Thermodynamic study of Zn2 + inhibition properties and mechanism on calcium carbonate precipitation by chemical and electrochemical methods

• The Zn2 + inhibition mechanisms on CaCO3 precipitation was investigated in this work.
• The Zn2 + efficiency at very low concentration is a well established experimental fact.
• Novel mechanism: Zn2 + - OH− reactivity in the 7–9 pH range inhibits CaCO3 ↓.

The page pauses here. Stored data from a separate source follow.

We ran r2SCAN on Pt5B (P21/c) and found that its computed electronic band gap is 0.00 eV.
We ran r2SCAN+U+rVV10 on rhombohedral Rb2SrMnI6 (No. 148) and found that its principal component of the electric field gradient at the rubidium site is 1.97 ×10²¹ V/m², its Rb-site field-gradient asymmetry parameter is 0.00, its Rb NQCC (absolute value) is 6.37 MHz, its Rb NQR frequency ν_NQR (highest line) is 3.18 MHz, its principal component of the electric field gradient at the strontium site is 1.55 ×10²¹ V/m² and its Sr-site field-gradient asymmetry parameter is 0.00.
When cubic Ca3Pt4Ga4 (No. 217) is calculated with r2SCAN, the stiffness matrix element C11 is 154 GPa, the stiffness matrix element C12 is 78.4 GPa and the stiffness matrix element C44 is 28.9 GPa.
When orthorhombic Lu2WO6 (No. 19) is calculated with r2SCAN shifted to the HSE06 gap, the refractive index at 589 nm for light polarized along a is 2.19, the refractive index n along [010] at λ = 589 nm is 2.15 and the refractive index for 589 nm light polarised parallel to the c-axis is 2.15.
We ran r2SCAN shifted to the HSE06 gap on K4IrO4 (C2/m) and found that its long-wavelength index of refraction is 1.85, its ε∞ is 3.43, its n at 589 nm is 1.93, its zero-frequency electronic birefringence Δn(0) is 0.285, its birefringence (λ = 589 nm) is 0.351 and its direct absorption onset at α = 1 μm⁻¹ is 2.49 eV.
When rhombohedral CaHf4Se8 (No. 166) is calculated with r2SCAN+rVV10, the lightness in the CIE L*a*b* color space is 64, the redness (a*) is -9, the b* value is -4 and the C* (CIELAB color) is 10.
When O'3-sodium nickelate (No. 12) is calculated with r2SCAN+U, the stiffness matrix element C46 is 21.8 GPa.
We ran r2SCAN on orthorhombic ordered Ba0.375Sr0.625 (No. 65) and found that its PDOS(EF) of barium 5d orbitals per eV per atom of Ba is 1.10 and its PDOS(EF) of strontium 4d orbitals per eV per atom of Sr is 0.77.
We ran r2SCAN on the 193Ir Mössbauer spectrum of La2Ir3Si (R-3m) and found that its Ir Mössbauer shift δ (w.r.t. Ir metal) is 0.55 mm/s.
When rhombohedral BaY3(BO3)4 (No. 155) is calculated with r2SCAN, the PDOS(EF) of barium 5d orbitals per eV per atom of Ba is 0.074, the PDOS(EF) of yttrium 4d orbitals per eV per atom of Y is 0.072, the PDOS(EF) of boron 2p orbitals per eV per atom of B is 0.007 and the PDOS(EF) of oxygen 2p orbitals per eV per atom of O is 0.72.
When tetragonal Sr2Pd3AgGe4 (No. 115) is calculated with r2SCAN, the ħω_p is 4.92 eV, the rms Fermi velocity ⟨v_F²⟩^(1/2) is 6.47 ×10⁵ m/s, the product of electrical resistivity ρ and carrier mean free path λ is 13.7 ×10⁻¹⁶ Ω m², the lowest free-carrier plasma energy is 3.46 eV, the Drude plasma energy (maximum over directions) is 5.51 eV and the best-axis ρλ is 10.7 ×10⁻¹⁶ Ω m².
When trigonal Cs2SnAs2O6 (No. 164) is calculated with r2SCAN, the effective mass of electrons is 0.57 m_e.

Computed values

With r2SCAN, we obtain for Ti2NbMo (Cmcm, #63) a compression modulus of 154 GPa.
Calculations on Na2LiNpS4 (P2/m) with r2SCAN yield a zz component of the Li electric-field-gradient tensor in its principal axis system of -0.04 ×10²¹ V/m², a lithium electric field gradient (EFG) asymmetry parameter of 0.56, a magnitude of C_Q(Li) of 0.038 MHz and a highest zero-field quadrupole resonance frequency of the Li nuclei of 0.020 MHz.
With r2SCAN, we obtain for Cu2PdSiS4 (I-42m, #121) a colour parameter L* of 38, an a* of -6, a CIE b* of -12 and a C* of 13.
With r2SCAN shifted to the HSE06 gap, we obtain for CdP2 (Pna21) a refractive index along the a axis at 589 nm of 3.19, a refractive index n_b at 589 nm of 3.26 and a refractive index along the c axis at 589 nm of 3.31. In experiments on CdP2 (P43212), the refractive index is 3.422 (single crystal, at 632.8 nm, in the basal plane, 293 K) and the refractive index is 3.281 (single crystal, at 632.8 nm, along c, 293 K).
With r2SCAN, we obtain for Pb5(PO4)3Cl (P63/m) a calculated smallest same-k valence-to-conduction gap with SOC of 3.63 eV.
Calculations on Sr2CuRh3O8 (Cm, #8) with r2SCAN+U yield a formation enthalpy of -1.58 eV/atom.
With r2SCAN, we obtain for CaRh4As2 (P42/mnm) a Bader partial charge averaged over Ca sites of 1.42 e, a Bader partial charge averaged over Rh sites of -0.26 e and a Bader partial charge averaged over As sites of -0.19 e.
With r2SCAN+U, we obtain for Ca3Fe2Ge3O12 (Ia-3d, #230) a zz component of the Ge electric-field-gradient tensor in its principal axis system of -4.01 ×10²¹ V/m², a germanium electric field gradient (EFG) asymmetry parameter of 0.00, a magnitude of C_Q(Ge) of 19.0 MHz, a highest zero-field quadrupole resonance frequency of the Ge nuclei of 3.16 MHz, a zz component of the O electric-field-gradient tensor in its principal axis system of 9.68 ×10²¹ V/m² and an oxygen electric field gradient (EFG) asymmetry parameter of 0.33.
Calculations on Hf2MnAu (P4/mmm, #123) with r2SCAN yield a Hf 5d partial density of states at the Fermi level per eV per Hf atom of 0.58, a Mn 3d partial density of states at the Fermi level per eV per Mn atom of 0.52 and an Au 5d partial density of states at the Fermi level per eV per Au atom of 0.098.
With r2SCAN, we obtain for HfTaMn4 (P-6m2, #187) a formation enthalpy of -0.14 eV/atom.
Calculations on Fe2SbBr8 (C2/m) with r2SCAN+U+rVV10 shifted to the HSE06 gap yield a calculated absorption onset relative to the band gap of 0.11 eV, a photon energy at which the direct absorption coefficient reaches 10 μm⁻¹ of 0.63 eV, a direct contribution to the absorption coefficient at 589 nm of 0.90 per μm and an ideal PCE at 0.5 μm absorber thickness (direct transitions only) of 10.8 %.
With HSE06, we obtain for K2InPuO6 (Fm-3m, #225) a calculated energy band gap of 2.77 eV.
With r2SCAN, we obtain for MnIr3 (I4/mmm, #139) an abs(m_spin) on Mn (SOC) of 3.45 μ_B.
With r2SCAN, we obtain for Ta3Rh2Pt3 (Immm, #71) a Fermi-level density of states g(E_F) in the presence of SOC of 0.62 per eV per atom and a cohesive energy including spin-orbit coupling of 6.72 eV/atom.
With r2SCAN+U, we obtain for Ra2PtPuO6 (Fm-3m, #225) a shortest Pt–O bond length of 2.04 Å, a shortest Pu–O bond length of 2.21 Å and a shortest Ra–O bond length of 3.01 Å.
With r2SCAN, we obtain for Sc7Ge2Te2 (Imm2, #44) a ρλ along the worst axis of 80.4 ×10⁻¹⁶ Ω m².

• Highlight of the Zn2 + synergetic double inhibiting effect in pre and post-precipitation
• Confirmation by the comparison of chemical-electrochemical experimental methods

In this paper, The Zn2 + inhibition mechanism on CaCO3 precipitation was investigated. It is well established that Zn2 + delays the precipitation, even at very low concentrations; however, the related mechanism remains not well understood. This paper proposes a novel thermodynamic mechanism to explain the key inhibiting pre-precipitation step of Zn2 + on CaCO3 precipitation. It is based on the hypothesis of the Zn2 +/OH– spontaneous complexation reaction to form ZnOH+. This OH– removal by Zn2 +, an established Lewis acid, prevents the HCO3−/OH– reaction. These predictions were verified thermodynamically. It confirms the spontaneous formation and predominance of ZnOH+ complex in the 7.0–9.0 pH range. This Zn2 + inhibiting property is strengthened by other complex formation (ZnCO3(aq)°, Zn(CO3)22 −, Zn(OH)2(aq)°) and by the absence of any Zn precipitate at low Zn2 + concentrations. Furthermore, the comparison of chemical-electrochemical experimental methods clarified their differences and evidenced more the thermodynamic and stoichiometric inhibition mechanisms.